Ethical transport work considers:
1. Honesty and preservation of health, safety, and the environment: In accordance with ENZ’s code of ethical conduct,
ethical transport advice must be fair, honest, and comprehensive,
putting people’s health, safety, and the environment first. It should
inform people of the consequences of not following the advice.
2. Transport inclusion and engagement: Ethical
advice ensures that the transport system is fair and accessible to
everyone, including women, children, older people, and people with
diverse backgrounds and abilities. This includes engaging with
communities to understand deep underlying values and needs beyond
superficial reactions, and ensuring under-represented perspectives are
fairly included.
Competent transport work considers:
3. Treaty of Waitangi: Competent transport advice for Crown and local government helps them understand and fulfil their responsibility to take appropriate account of the principles of the Treaty of Waitangi – including partnership, active protection, and consultation.
4. Climate change: Competent transport advice
understands how transport contributes to climate change, and how
transport is exposed to its effects. In line with ENZ’s climate position, transport professionals have a key role in leading climate mitigation and adaptation.
5. Induce demand for efficient modes that use less space, resources and energy:
Competent transport advice understands that although a quality driving
experience is desirable, an efficient transport system makes walking,
biking, scooting and using public transport more attractive for most
trips, because these consume less space, resources and energy. Induced
demand means transport investment and policy decisions shape the way
people want to get around.
6. Induce demand for efficient land use: Competent
transport advice understands that an effective and efficient transport
system makes dense and mixed land use attractive and convenient, because
this enhances people’s ability to access essential services and
destinations and improves transport efficiency. Evidence shows
prioritising vehicular mobility has the long-term systemic effect of
spreading destinations further apart, gradually worsening access.

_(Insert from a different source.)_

Predictions of a model fitted to DFT for real and hypothetical materials (not calculations):

Calculations on neutral V_O in triclinic Ca4ScFeSnO8 [P-1] (O-rich limit) with ML-DFT (r2SCAN) yield a formation energy of 4.84 eV. With ML-r²SCAN with hybrid band edges, we obtain for the Sc0.9Ga0.1O1.5/GaN interface (remark: a learned potential made the glass; this method failed a lab check) an electron barrier of 1.68 eV. With ML-r²SCAN+rVV10, we obtain for the PtTe/ML PtSe2 junction a unrelaxed work of separation of 0.35 J/m². With ML-DFT (r2SCAN), we obtain for orthorhombic Ba4Sb3Pt [Pmm2] a formation energy of -1.14 eV per atom. With ML-r²SCAN with HSE06 band edges, we obtain for VAu2 on c-BN(110) (remark: this method failed a lab check) an electron barrier of 2.86 eV. Calculations on Mg(0001) on SnO2(110) (rutile structure) with ML-r²SCAN+rVV10 with HSE06 band edges yield an electron barrier of -0.63 eV. Calculations on amorphous Zr35Hf24Al23Ti18 oxide with ML-r²SCAN with HSE06's shift (remark: a learned potential made the glass; this method failed a lab check) yield an estimated Tauc gap of 4.41 eV. Calculations on CoZn on a SiO2 substrate with ML-DFT (r2SCAN) (remark: a learned potential made the glass) yield a unrelaxed work of separation of 0.25 J/m². Calculations on Re3Pb on a HfO2 substrate, with 7 interfacial O atoms per nm² with ML-DFT (r2SCAN) (remark: a learned potential made the glass; this method failed a lab check) yield an effective work function of 5.01 eV. Calculations on tetragonal PbTiO3(210)/SrMg2Sb2(0001) with ML-r²SCAN+rVV10 with HSE06 band edges yield a valence offset (film less substrate) of -2.29 eV. With ML-hybrid DFT (HSE06), we obtain for the (010) surface of triclinic V2(PO4)3 [P-1] (from the bulk band edges) an ionization potential of 9.18 eV. Calculations on BaZn2F11 [P-3c1] with ML-DFT (r2SCAN) yield an estimated band gap of 0.04 eV.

This
is important for transport planning – especially in the long run – and
should be a key part of all decisions.
7. Value of public space: Competent transport advice
understands that public space is valuable, considers what transport
options are compatible with other community functions of public space,
and prioritises these appropriately in different contexts.
8. Intervention hierarchy: Competent transport
advice considers improving efficiency before increasing capacity,
because this is more effective and cost-efficient. The intervention
hierarchy starts with reducing the need to travel by changing how land
is used, improving the attractiveness of sustainable transport, and
managing demand through pricing. Increasing capacity for vehicles should
be our last choice after more effective and efficient options have been
exhausted.
9. Risk management hierarchy: Like in industrial
safety, competent transport safety advice prioritises the most effective
actions: getting rid of risks, swapping risky things for safer ones,
and using engineering to make unavoidable risks safer. In a risk
management hierarchy, it’s a last resort to rely on rule compliance and
safety equipment. This means focusing on reducing the need to drive;
reducing exposure to traffic; improving public transport, walking and
cycling; engineering roads and streets to reduce speeds and conflict
points; reducing speed limits; and finally improving crash protection
for people and vehicles.
10. Resilience takes a long-term system view:
Competent transport advice considers how the transport system can
proactively and reactively adapt to serve people’s needs through a wide
range of probable and possible changes. This includes slow and rapid
shocks that are social, economic, environmental and geopolitical in
nature. Resilience should be improved in ways that are consistent with
the other principles, and which increase resilience beyond transport,
such as supporting transport modes and land use patterns that reduce
dependence on energy and complex supply chains.